'To raise the banner in the remote North' : Politics in County Monaghan, 1868-1883.
This study examines the evolution of the political process
in the Ulster county of Monaghan during the period 1868-1883.
Considerable attention has been given to the social, economic
and geographic features from the end of the sixteenth century.
In addition, a survey of the parliamentary representation of
Monaghan from the Act of Union to the general election of 1865
has been undertaken. This extended treatment of the socioeconomic
and political background is regarded as essential to a
clear appreciation of political behaviour at constituency level
in the later nineteenth century.
The period 1865-1883 saw a most significant change in the
parliamentary representation of the county. Monaghan had always
been regarded as a stronghold of Irish Conservatism, albeit with
occasional Whig interludes. In 1865 one of the seats was captured
from the Tories by a member of the local Liberal ascendancy.
Our period, then, opened with the representation of Monaghan split
between the two major British parties.
The 'Disestablishment Election' of 1868 saw the Conservatives
regain control of the county's second seat. Thereafter that
party's hegemony was threatened first by the conservative constitutional
nationalism of the Home Government Association and later,
in 1880, by the Ulster Liberals. Advocating strong tenant right
principles, the Liberal party nominees defeated both Conservative
members. The result appeared to be a vindication of non-sectarian
class politics. The key to victory had been held by a relatively
small number of Liberal Presbyterian tenant farmers.

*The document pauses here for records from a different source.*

Neural-network predictions for materials that may not exist (not calculations).

Compound & Symmetry & Theory & E(VB) − E(VB−1) [eV] \\
\hline
francium beryllium chloride (Fr$_{3}$BeCl$_{5}$) & I4/mcm, no. 140 & ML-r²SCAN+rVV10 & 0.001 \\
C9H10Br2N2O3 & P-1 & ML-r²SCAN+rVV10 & 0.030 \\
Task: estimate the ML-r2SCAN result for FeNi2Pt2 (space group I4/mmm).
Answer: predicted band gap 0.00 eV

Task: estimate the ML-r2SCAN+rVV10 result for Ir (001)/ZrSi (210) (remark: this method failed a lab check).
Answer: work of separation 5.06 J/m²

Task: estimate the ML-r2SCAN+rVV10 result for orthorhombic YCuS2 (100) on orthorhombic CaBr2 (100) (remark: this method failed a lab check).
Answer: work of separation 0.53 J/m²

Q: What does ML-r2SCAN give for tetragonal ZrAsTe (space group I4/m, #87) (remark: without LO-TO splitting)?
A: The top optical phonon is 236 cm-1.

Predictions of a model fitted to DFT for possibly hypothetical materials (not simulated directly).

Formula & Symmetry & Method & Shear modulus [GPa] \\
\hline
tetragonal Zn2Ni9V & P4/mmm & ML-r2SCAN & 95 \\
trigonal TiHfP2 & P-3m1 & ML-r2SCAN & 91 \\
| Compound | Symmetry | System | Method | Remark | Result |
|---|---|---|---|---|---|
| O₂₀P₃Ta₄V | P1̄ | - | ML-TASK | - | estimated band gap 2.44 eV |
| Ir₂MgNb | I4/mmm | - | ML-DFT-r2SCAN | - | bulk modulus 224 GPa |
| AuBPd₄(311̄) surface | C2/c | - | ML-DFT-r2SCAN | - | WF 4.98 eV |
| Nb₀.₅₃Ti₀.₃₃Sc₀.₁₁Zr₀.₀₃O₂.₂₁ glass | - | - | ML-r2SCAN+rVV10 | a learned potential made the glass | mass density 4.32 g/cm3 |
| AgInTe₂(110) grown on SnTe(110) | - | - | ML-r2SCAN+rVV10 with HSE06 band edges | - | VBM of AgInTe₂ relative to SnTe -0.71 eV |
| O₄Tl₄Zr | P42₁2 | - | ML-DFT-r2SCAN | - | bulk modulus 22.6 GPa |
| AlHfNiPt | F4̄3m | - | ML-DFT-r2SCAN | - | modulus of rigidity 31.0 GPa |
| Tc7Fe6 | R-3m | - | ML-DFT-r2SCAN | - | bare plasma frequency ωpl 2.22 eV |
| Fm-3m SrTe(100) on Pnma NaMgF3(001) | - | - | ML-r2SCAN+rVV10 | this method failed a lab check | separation work 0.55 J m-2 |
| β-AlₓIn₁₋ₓGaO₃ (x = 0.5)/β-(AlₓGa₁₋ₓ)₂O₃ (x = 0.25) on a (001) β-Al₀.₇₅In₀.₅Ga₀.₇₅O₃ substrate | - | - | an ML model of a dielectric-dependent hybrid + spin-orbit coupling | this method failed a lab check | VBM of β-Al₀.₅In₀.₅GaO₃ relative to β-Al₀.₅Ga₁.₅O₃ 0.11 eV |
| Al₃Ru₂Ta(011̄1) surface | P3̄m1 | - | ML-DFT-r2SCAN | - | WF 4.33 eV |
| Sb₀.₃₇Se₀.₄₇S₀.₁₆ glass | - | - | ML-DFT-HSE06 | a learned potential made the glass | estimated electronic band gap ignoring tail states 1.88 eV |
| Ca₂Hf₃Te₈ | C2/m | - | ML-DFT-r2SCAN | - | modulus of rigidity 16.1 GPa |
| BaY6Ge3B6O24F2 | P3m1 | - | ML-DFT-r2SCAN | - | electron effective mass 0.69 m_0 |
| B₂CuO₄ | P1̄ | neutral oxygen vacancy (VO), O-rich limit | ML-DFT-r2SCAN | - | defect formation enthalpy ΔHf 4.00 eV |
| CaCdO₃ | P2₁/c | - | ML-DFT-HSE06 | - | estimated band gap 3.44 eV |
| Nb₄N₅–InGaP₂(110) interface | - | - | ML-DFT-r2SCAN | - | interfacial energy per unit area (γ_int) 1.63 J m-2 |
| La₂NbO₅ | P1 | - | ML-r2SCANh | - | ε_inf 4.75 |
| VPd3 on CdSe(0001) | - | - | ML-DFT-r2SCAN | - | interfacial energy per unit area (γ_int) 0.65 J m-2 |
| Si₀.₆₅Al₀.₃Sc₀.₀₅O₁.₈₂ glass | - | - | ML-DFT-r2SCAN | a learned potential made the glass | energy of formation -2.99 eV per atom |
| AgCu3Ti4O12 | Im-3 | (211) surface | ML-DFT-r2SCAN | - | surface energy 1.11 J m-2 |
| F₄GeOSr | P2₁ | - | ML-r2SCAN+U | without LO-TO splitting | highest Γ-point phonon frequency 794 1/cm |
| amorphous Te52Si29N19 oxide | - | - | ML-r2SCAN with HSE06's shift | a learned potential made the glass; this method failed a lab check | estimated optical band gap Eg from the Tauc plot 3.75 eV |
| ZrZn–ZnO(0001) interface | - | - | ML-r2SCAN with HSE06 band edges | this method failed a lab check | electron Schottky barrier -0.69 eV |
| CdP₂(100) grown on MgB₇(011) | - | - | ML-r2SCAN+rVV10 with HSE06 band edges | - | VBM of CdP₂ relative to MgB₇ -0.24 eV |
| InVO₄(010) grown on Bi₂In₄S₉(001) | - | - | ML-r2SCAN+rVV10 with HSE06 band edges | - | VBM of InVO₄ relative to Bi₂In₄S₉ -2.24 eV |
| InₓGa₁₋ₓSb (x = 0.4375)/InₓAl₁₋ₓSb (x = 0.375) on a (001) In₀.₂₅Al₀.₇₅Sb substrate | - | - | ML-HSE06 + spin-orbit coupling | this method failed a lab check | CBM of In₀.₃₇₅Al₀.₆₂₅Sb relative to In₀.₄₃₇₅Ga₀.₅₆₂₅Sb 0.73 eV |
| InₓAl₁₋ₓSb (x = 0.0625)/In₀.₉₃₇₅Ga₀.₀₆₂₅As₀.₁₈₇₅P₀.₈₁₂₅ on a (001) GaSb substrate | - | - | ML-HSE06 + spin-orbit coupling | this method failed a lab check | CBM of In₀.₉₃₇₅Ga₀.₀₆₂₅As₀.₁₈₇₅P₀.₈₁₂₅ relative to In₀.₀₆₂₅Al₀.₉₃₇₅Sb -1.05 eV |
| LaO₄Sb | P2₁/c | - | ML-DFT-r2SCAN | - | isotope-pure κph at T = 300 K, averaged over directions (BTE, r2SCAN) 3.4 W/mK |
| ZnGe2O5 | Cmce | - | ML-r2SCANh | without LO-TO splitting | highest Γ-point phonon frequency 895 1/cm |
| Fe(110) deposited on polar orthorhombic hafnia-structured HfO₂(210) | - | - | ML-r2SCAN+rVV10 with HSE06 band edges | - | electron Schottky barrier 2.33 eV |
| Ge₂Hf(112̄1) surface | P6₂22 | - | ML-BEEF-vdW, on RPBE's structures | - | BEEF-vdW-computed energy of adsorption for CO -1.34 eV |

Estimates, from a fitted model

ML-estimated energy gap [electron volts]
V$_{0.21}$Ge$_{0.6956}$Se$_{0.0444}$O$_2$ 3.26
CuCl$_{2.7}$Br$_{0.3}$O$_2$ 1.97
BaSrGa4O8 4.73
Sn0.17Pb0.83O 2.10
CsMn0.99BiS0.01 0.48
RbYHgSe$_3$ (space group Cmcm) 2.43
ErMn$_3$I$_3$Cl$_6$ 3.97
Sr$_3$SiBi$_2$Se$_8$ 1.15
Ba2Eu0.03Ca0.97Al2As4 (space group C2/m) 0.99
RbHg$_4$In$_5$Te$_{12}$ 1.04
Pb$_{0.8}$Sr$_{0.2}$S 1.19
Ba2CuMoO6 (space group I4/m) 2.00
CsAgZnS$_2$ 3.06
Sr$_{2.92}$Ca$_{0.08}$Ag$_2$Si$_2$Se$_8$ 2.42
Cd$_{0.95}$Zn$_{0.05}$In$_2$Se$_4$ 1.66
Na$_4$BeGe$_2$PdSe$_8$ 1.75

Output of a DFT surrogate for known or invented materials

1. Hf3Sc3N5 (space group Cm), (110) surface: ML-RPBE nitrogen adsorption energy calculated with the RPBE functional -2.31 eV
2. β-(InxGa1−x)2O3 (x = 0.25)/β-AlGaO3 heterojunction, coherently strained to (−201)-oriented β-Al0.25Ga1.75O3: an ML model of a dielectric-dependent hybrid+SOC (remark: this method failed a lab check) band offset CBM(β-AlGaO3) − CBM(β-In0.5Ga1.5O3) 1.08 eV
3. BL FeF3: ML-r2SCAN+rVV10 (remark: this method failed a lab check) W_sep 0.349 J m⁻²
4. Ga6Ca4O12S (space group I-43m): ML-HSE06 predicted E_gap 4.35 eV
5. a-GeSiAsSe (atomic ratio Ge:Si:As:Se = 7:9:21:63): ML-r2SCAN with HSE06's shift (remark: a learned potential made the glass; this method failed a lab check) predicted Tauc optical gap 1.79 eV
6. amorphous Al61Mg30La9 oxide: ML-r2SCAN+rVV10 (remark: a learned potential made the glass) Young modulus 126 GPa
7. CaAl2O7B2 (space group R-3c), V_Ca migration, ion charge: 2, path: the easiest: ML-r2SCAN on a learned potential's paths migration barrier 3.43 eV
8. RuO2 deposited on AlN(0001): ML-r2SCAN with HSE06 band edges (remark: this method failed a lab check) Schottky barrier Φ_n 3.88 eV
# Estimates from a network trained on simulations for real and hypothetical materials

When the (031) surface of Ba4HoMnSi3Ge4 (Pnma) is calculated with ML-r2SCAN, the work function is 2.8 eV.

When Pt4Y4Sr(0 0 1) (I4/m) is calculated with ML-r2SCAN, the work function is 3.1 eV.

We ran ML-RPBE on Mg2Ga13(1 0 0) (I-4) and found that its work function is 4.0 eV.

When Cu3NiTi2(1 1 2) (Fddd) is calculated with ML-r2SCAN, the work function is 4.3 eV.

When Ti3Zr4DyN4(10-10) (P6/m) is calculated with ML-r2SCAN, the work function is 3.4 eV.

We ran ML-r2SCAN on Pu2Hf4N(1 0 0) (Fd-3m) and found that its work function is 3.2 eV.

When the (0001) surface of Mg14InBi (P-6m2) is calculated with ML-r2SCAN, the work function is 3.8 eV.

We ran ML-r2SCAN on Tc2Sc2SrSb(1 3 0) (Cmcm) and found that its work function is 3.3 eV.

| formula | space group | system | method | remark | result |
|---|---|---|---|---|---|
| Zn9Se8Cl2 | P-4m2, no. 115 | - | ML-DD-r²SCANH with spin-orbit coupling | - | estimated band gap 3.01 eV |
| LiBe2Al3AsS8 | C2/c, no. 15 | T = 300 K | ML-r²SCAN+rVV10 | - | lattice thermal conductivity κ_pure of isotopically pure material 3.7 W/(m K) |
| Ti2Pd3Zn3 | P63/mmc, no. 194 | - | ML-DFT-r2SCAN | - | bulk resistivity at room temperature 61 μΩ-cm |
| palladium (Pd) | - | dilute Fe dopant | ML-DFT-r2SCAN | - | heat of solution ΔH_sol from the pure element -0.81 eV |
| 80Ta2O5–20Ga2O3 glass (mol%) | - | - | an ML model of a learned potential | - | density ρ 6.02 g/cm³ |
| amorphous SiO2/HfO2 with an oxide layer of 75% Ra and 25% Te | - | - | ML-DFT-r2SCAN | a learned potential made the glass; this method failed a lab check; the HfO2 is largely crystalline | threshold voltage shift -1.173 V |
| β-Al0.25In0.25Ga1.5O3/β-Al0.75In0.5Ga0.75O3 on β-Al1.5In0.5O3(001) | - | - | an ML model of a dielectric-dependent hybrid + SOC | this method failed a lab check | hole barrier from β-Al0.25In0.25Ga1.5O3 into β-Al0.75In0.5Ga0.75O3 -0.09 eV |
| HgGe2Bi2 (0 1 1) | P-1, no. 2 | - | ML-BEEF-vdW, on RPBE's structures | - | energy of adsorption Ead of sulfur at the BEEF-vdW level -0.30 eV |
| rutile-type osmium(IV) oxide | - | migration of the O vacancy, path: the easiest | ML-r²SCAN on a learned potential's paths | - | activation barrier for hopping 2.50 eV |
| IrO2 on O-terminated diamond(001) | - | - | ML-DFT-r2SCAN | - | γ_int -1.66 J/m2 |
| CsKS | Pnma, no. 62 | one potassium and one cesium atom with their lattice sites swapped, charge: 0 | ML-r²SCAN+rVV10 | - | energy cost of swapping two nearby atoms 0.29 eV |
| YLuO3 | Pnma | O migration by the vacancy mechanism, charge: -2, path: the easiest | ML-r²SCAN on a learned potential's paths | - | activation barrier for hopping 0.45 eV |
| Sr3Ga4S9 | R-3 | - | ML-DFT-r2SCAN | - | direction-averaged coefficient of linear thermal expansion (CLTE) at 300 K 12.4 ×10⁻⁶ K⁻¹ |
| V3Zn5 (3 2 1) | Im-3m, no. 229 | - | ML-RPBE | - | ΔE_ads(OH) at the RPBE level -1.37 eV |
| Mg2CoPdAu18O8 | P2/m, no. 10 | - | ML-DFT-r2SCAN | - | bulk resistivity at room temperature 23.5 μΩ-cm |
| Nb in Al at 550 K | - | - | ML-DFT-r2SCAN | - | Gibbs free energy of grain boundary segregation -0.38 eV |
| Pd3Bi2Te2 | I213, no. 199 | - | ML-r²SCAN+rVV10 | - | G-modulus 16.4 GPa |
| Eu4Mg4Al3H24Ru | Cc, no. 9 | substitutional Ga on the H site (Ga_H), Δμ at the growth limit of lowest defect ΔHf | ML-r²SCAN with HSE06 band edges | further charges may be stable | defect formation energy with EF halfway between the VBM and CBM 2.10 eV |
| YGa2(10-11) on a copper indium diselenide (103) substrate | - | - | ML-r²SCAN+rVV10 with HSE06 band edges | this method failed a lab check | electron barrier height -0.05 eV |
| Tb3Mg2MnO4F7 | C2/m, no. 12 | - | ML-DFT-HSE06 | - | high-frequency relative permittivity 2.84 |
| lutetium(0001) deposited on indium nitride (0001)A | - | - | ML-r²SCAN+rVV10 | this method failed a lab check | interfacial work of separation 4.26 J/m2 |
| K2AuPO4 | Cccm | (010) surface | ML-DFT-PBEsol | - | surface energy σ 0.24 J/m2 |
| AgLuTi2O6 (0 2 1) | Pmc21, no. 26 | from the bulk band edges | ML-DFT-r2SCAN | - | IP 6.37 eV |
| Zn2Ta2O7 | C2/c, no. 15 | - | ML-DFT-HSE06 | - | high-frequency relative permittivity 3.48 |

| crystal | space group | case | functional | remark | result |
|---|---|---|---|---|---|
| tetragonal Ga1 In3 Sb4 | No. 121 | interstitial selenium ($\mathrm{Se_{i}}$) | an ML model of the study of a defect (r²SCAN+rVV10, against HSE06's band edges) | further charges may be stable | ΔH$_f$ of the defect at E$_F$ = E$_{VBM}$ + E$_g$/2 in its most favorable growth limit 2.0 eV |
| H16C11S2N5 | P4/mnc | Al on C's site | ML-r²SCAN with HSE06 band edges | further charges may be stable | ε(+1/0) − E$_v$ 0.8 eV |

- ZnCd3S4 (No. 121), La_S center: ML-r2SCAN+rVV10, against HSE06's band edges depth of the defect's deepest level from the nearer band edge 0.7 eV
- GaCuPdMg3Y3 (No. 174): ML-r2SCAN ρ0λ along the best axis 9 ×10⁻¹⁶ Ω m²
- ZrZnN2 (No. 33): ML-r2SCAN peak electromechanical coupling k² of the shear thickness mode 7 %
- LiBaSb (Pnma): ML-r2SCAN with spin–orbit coupling VB spin-splitting coefficient α 0.000 eV Å
- RhTmBi2O6 (Pmc21): ML-r2SCAN (remark: 4f levels left out) predicted minimum direct energy gap 1.6 eV
- ScZn2BiO6 (No. 146): ML-r2SCAN r²SCAN bandgap excluding SOC 1.7 eV
- Sb2CrGa (I4/mmm): ML-r2SCAN universal anisotropy index A^U 0.8
- Ni2CsGeAsO7 (No. 148): ML-r2SCAN+U+rVV10 predicted minimum direct energy gap 3.4 eV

| Crystal | Method | Remark | Formation energy per atom [eV/atom] |
|---|---|---|---|
| Te-Ge-As glass (14 at.% Ge and 11 at.% As, balance Te) | ML-r2SCAN+D3 | a learned potential made the glass | 0.10 |
| amorphous Y10Se90 | ML-r2SCAN+D3 | a learned potential made the glass | -0.15 |
| SiAlTiON glass (18.6 at.% Si, 11.9 at.% Al, 6.7 at.% Ti, 51.5 at.% O and 11.3 at.% N) | ML-r2SCAN | a learned potential made the glass | -2.62 |
| Se-S glass (32 at.% S, balance Se) | ML-r2SCAN+D3 | a learned potential made the glass | 0.08 |
| silicon aluminum magnesium oxide glass (Si0.82Al0.14Mg0.04O1.89) | ML-r2SCAN | a learned potential made the glass | -2.93 |
| SiTiYON glass (19.1 at.% Si, 9.4 at.% Ti, 9 at.% Y, 46.2 at.% O and 16.2 at.% N) | ML-r2SCAN | a learned potential made the glass | -2.65 |
| amorphous Al49Si28Sc18Yb5 oxynitride with 11% N | ML-r2SCAN | a learned potential made the glass | -2.94 |
| Ge-Te-Se glass (29 at.% Te and 26 at.% Se, balance Ge) | ML-r2SCAN+D3 | a learned potential made the glass | -0.04 |
| Te-Pb-Ga glass (14 at.% Pb and 6 at.% Ga, balance Te) | ML-r2SCAN+D3 | a learned potential made the glass | -0.07 |
| As-Se-S-Si glass (28 at.% Se, 23 at.% S and 7 at.% Si, balance As) | ML-r2SCAN+D3 | a learned potential made the glass | -0.12 |
| amorphous Sb80Sc20 oxynitride with 36% N | ML-r2SCAN | a learned potential made the glass | -1.39 |
| amorphous As34Ga17Te49 | ML-r2SCAN+D3 | a learned potential made the glass | -0.04 |
| AlSiScON glass (17 at.% Al, 13.9 at.% Si, 8.7 at.% Sc, 48.3 at.% O and 12.1 at.% N) | ML-r2SCAN | a learned potential made the glass | -2.76 |
| amorphous Si10Ge6Te68Se16 | ML-r2SCAN+D3 | a learned potential made the glass | 0.00 |
| Se-Si-Ge glass (24 at.% Si and 13 at.% Ge, balance Se) | ML-r2SCAN+D3 | a learned potential made the glass | -0.31 |
| SiTaScON glass (27.6 at.% Si, 4.7 at.% Ta, 3.6 at.% Sc, 48.1 at.% O and 16 at.% N) | ML-r2SCAN | a learned potential made the glass | -2.43 |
Values estimated by a neural network:

ML-r2SCAN run on Ti16Mn17In2Fe (space group Cmm2) finished: resistivity at 300 K = 71 μΩ cm
ML-r2SCAN run on hexagonal Tb5Ge3C (space group P63/mcm, #193) finished: resistivity at 300 K = 219 μΩ cm
ML-r2SCAN run on hexagonal YAl2 (space group P63/mmc, #194) finished: resistivity at 300 K = 39.5 μΩ cm
ML-r2SCAN run on orthorhombic Nb2ZnAl3 (space group C2221, #20) finished: resistivity at 300 K = 21.3 μΩ cm
ML-r2SCAN run on tetragonal ordered IrGa0.8Al0.2 (space group P4/mmm, #123) finished: resistivity at 300 K = 11.0 μΩ cm
ML-r2SCAN run on Cu3Au-type HfIr3 finished: resistivity at 300 K = 10.6 μΩ cm
ML-r2SCAN run on tetragonal Sc3Ti2Sn3 (space group I-4m2, #119) finished: resistivity at 300 K = 117 μΩ cm
ML-PBEsol run on monoclinic Sc5Ti15Sn6Ge2S12 (space group Cm, #8) finished: resistivity at 300 K = 81 μΩ cm
ML-PBEsol run on tetragonal Sc2Mg3 (space group P4/mmm, #123) finished: resistivity at 300 K = 26.6 μΩ cm
ML-PBEsol run on cubic LiRu2Ti (space group Fm-3m, #225) finished: resistivity at 300 K = 13.5 μΩ cm
ML-r2SCAN run on rhombohedral BiMn4Se8 (space group R-3m, #166) finished: resistivity at 300 K = 120 μΩ cm
ML-PBEsol + spin-orbit coupling run on tetragonal AuBi2 (space group P4/n, #85) finished: resistivity at 300 K = 46.4 μΩ cm
ML-r2SCAN run on hexagonal ErAgSn (space group P-62m, #189) finished: resistivity at 300 K = 41.8 μΩ cm
ML-r2SCAN run on trigonal ordered Sr0.25Ca0.75Cu (space group P3m1, #156) finished: resistivity at 300 K = 12.5 μΩ cm
ML-r2SCAN run on tetragonal Pd5Cu2Sb (space group I4/mmm, #139) finished: resistivity at 300 K = 11.5 μΩ cm
ML-PBEsol + spin-orbit coupling run on tetragonal ordered Al2.5Ga2.5Pb7 (space group P4bm, #100) finished: resistivity at 300 K = 48 μΩ cm
ML-r2SCAN run on A15 Nb3Ir finished: resistivity at 300 K = 31.9 μΩ cm
ML-r2SCAN run on monoclinic Ta2PtSi (space group P21/m, #11) finished: resistivity at 300 K = 36.8 μΩ cm
ML-PBEsol + spin-orbit coupling run on Cr3Pd (space group Pm-3n) finished: resistivity at 300 K = 124 μΩ cm
ML-r2SCAN run on hexagonal DyFeB4 (space group P6/mmm, #191) finished: resistivity at 300 K = 33.6 μΩ cm
ML-r2SCAN run on tetragonal TaPd3Pt4 (space group I4/mmm, #139) finished: resistivity at 300 K = 21.7 μΩ cm
ML-r2SCAN run on orthorhombic BaIn2 (space group Imma, #74) finished: resistivity at 300 K = 41.4 μΩ cm
ML-r2SCAN run on tetragonal La4SnTe3 (space group I4/mmm, #139) finished: resistivity at 300 K = 28.4 μΩ cm
ML-r2SCAN run on tetragonal Mg12V5Cu3Rh3 (space group I4/mmm, #139) finished: resistivity at 300 K = 43.9 μΩ cm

Formula; Space group; Case; Theory; Remark; Result
strontium lutetium oxide; Cmcm; -; ML-PBE0; -; estimated band gap 5.44 eV
BMnW; Pmma; -; ML-r2SCAN; -; K_0 275 GPa
Cs2O7P2Zn; P42/mnm; (100) facet, from the bulk band edges; ML-r2SCAN; -; E_vac − E_VBM 6.34 eV
Sb16Se3; R-3m; (Sb_Se + Se_Sb) defect complex, charge: 0; ML-r2SCAN+rVV10; -; energy cost of swapping two nearby atoms 0.05 eV
Al3NZr5; P63/mcm; neutral aluminum-site vacancy, Al-rich; ML-r2SCAN; -; formation energy E_f 2.65 eV
PbTi0.25Ge0.75O3/PbTiO3 on GdScO3(001); -; -; an ML model of a dielectric-dependent hybrid+SOC; this method failed a lab check; conduction-band edge of PbTiO3 above that of PbTi0.25Ge0.75O3 0.03 eV
B2GeN4Zn; I-42m; nitrogen-site vacancy; ML-DD-RSH-CAM; further charges may be stable; ε(0/-1) − E_v 4.28 eV
glassy Ti3Te70Se27; -; -; ML-r2SCAN; a learned potential made the glass; static dielectric constant 30.9
Cu3Se2Te; Cc; -; ML-r2SCAN; -; estimated band gap 0.00 eV
In impurity in Rh at T = 450 K; -; -; ML-r2SCAN; -; Gibbs energy of GB segregation -0.55 eV
Re(0001) on Co-terminated CoSi(111) (FeSi type); -; -; ML-r2SCAN+rVV10; this method failed a lab check; interfacial work of separation 4.33 J m⁻²
Ba3CuHo3O16Ta3; C2/m; temperature: 300; ML-r2SCAN; -; directionally averaged lattice thermal conductivity κ_l at 300 K for a monoisotopic composition (Peierls–Boltzmann equation, r2SCAN) 2.90 W m-1 K-1
glassy 47.1Bi2O3-29.4PbO-23.5ZrO2 (mol%); -; -; ML-r2SCAN with HSE06's shift; "a learned potential made the glass; this method failed a lab check"; estimated Tauc gap 3.02 eV
Mn2O6SnZn; R3; -; ML-r2SCAN+U; -; hole effective mass 1.24 m0
interface of AlxGa1−xSb (x = 0.625) with InxAl1−xAs (x = 0.5625) grown on InAs(001); -; -; ML-HSE06+SOC; this method failed a lab check; conduction-band edge of In0.5625Al0.4375As above that of Al0.625Ga0.375Sb -0.83 eV
glassy 88.7Ta2O5-11.3TiO2 (mol%); -; -; ML-r2SCAN+rVV10; a learned potential made the glass; Young's modulus of elasticity 93 GPa
Bi2O9Ti3; Ima2; -; ML-r2SCAN+rVV10; -; estimated band gap 2.69 eV
Cu2HgO3; Pmmn; -; ML-PBEsol+U; -; ε(0) 11.6
O2Rb2Zn; Pbcn; (100) facet; ML-r2SCAN; -; E_vac − E_VBM 2.55 eV
AlSiCN; Pmc21; (010) surface; ML-r2SCAN; -; E_vac − E_VBM 4.65 eV
barium; P63/mmc; dilute limit of Sb doping; ML-r2SCAN; -; enthalpy of solution from the pure element -2.22 eV
Sr2CaHf3O9; P31m; -; ML-r2SCAN+rVV10, averaged at 300 K; -; ⟨m_h*⟩ 2.45 m0
GaMnO5Sr2; Fmmm; -; ML-r2SCAN+U and HSE06; -; ε(0) 15.9
Cs2PbAc2Se6; C2/m; -; ML-r2SCAN+rVV10; -; estimated band gap 0.90 eV
AgB2Y6; P-62m; neutral boron-site vacancy, B-rich; ML-r2SCAN+rVV10; -; formation energy E_f 1.29 eV
V5Ni; Cmmm; -; ML-r2SCAN; -; ħω_p 3.92 eV
Zr5Si3 on AlN(000-1); -; -; ML-r2SCAN; -; interface energy per unit area 2.16 J m⁻²
Au2PdSr5; P2/m; -; ML-r2SCAN; -; E_f -0.59 eV atom⁻¹
ScZn/Ge(100) Schottky contact; -; -; ML-r2SCAN with HSE06 band edges; this method failed a lab check; φ_Bn 0.28 eV
CaLaMg14; P-6m2; -; ML-r2SCAN; -; ħω_p 3.48 eV
HfN(100)/ML ZrS2; -; -; ML-r2SCAN+rVV10 with HSE06 band edges; this method failed a lab check; φ_Bn 0.32 eV
amorphous Sb86Y12Al2 oxynitride with 23% N; -; -; an ML model of a learned potential; -; ρ_mass 5.13 g/cc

In 1883 one of the M. Ps. resigned, and the ensuing byelection
pitted a local Liberal Presbyterian against a Conservative
and Tim Healy, the nominee of Charles Stewart Parnell and
the Irish National Party. The result saw a narrow victory for the
Nationalist candidate over his Conservative counterpart with the
Liberal receiving an embarrassingly small vote.
The massive decline in the Liberal vote between the contests
of 1880 and 1883 looks anomalous. However, it is argued here
that the 1880 result reflected an anti-Conservative rather than a
pro-Liberal vote on the part of the Catholics. In other words,
the sectarian nature of politics in Monaghan which had been such
a prominent feature of the county had not been interrupted.
The thesis narrates the story of Irish politics during this
most formative period, and relates it to a local study. By so doing it illustrates the strongly sectarian dimension to Irish
politics. In the late nineteenth century few, if any, public
issues could be fully divorced from the religious factor. The
rhetorical expression of political ideals might appear nonsectarian
at Westminster, but in the Monaghan region their
true nature was indicated by the manner in which the population
reacted to them. Thus the real significance of the political
activities of the representatives of the two traditions can
often by more fully appreciated when related to constituency
Monaghan occupied a peripheral position on the borders of
Ulster. Its population was around 75% Catholic during the second
half of the nineteenth century. This means that Monaghan
offers an illuminating example of the interaction of Protestant
Ulster and Catholic Ireland. The activities of the county's
Protestant and Catholic populations, its Orangemen and its
Fenians, its various groups of clergy, its Protestant landlords
and its Catholic Bishop, all constituted the political life of
'the county of the little hills'.
Today Monaghan's geographic position places it in the front
line of an assault upon Northern Ireland. Once again the people
of the county are strategically placed in relation to national
and sectarian confrontations on the island - plus ca change plus
la reste meme.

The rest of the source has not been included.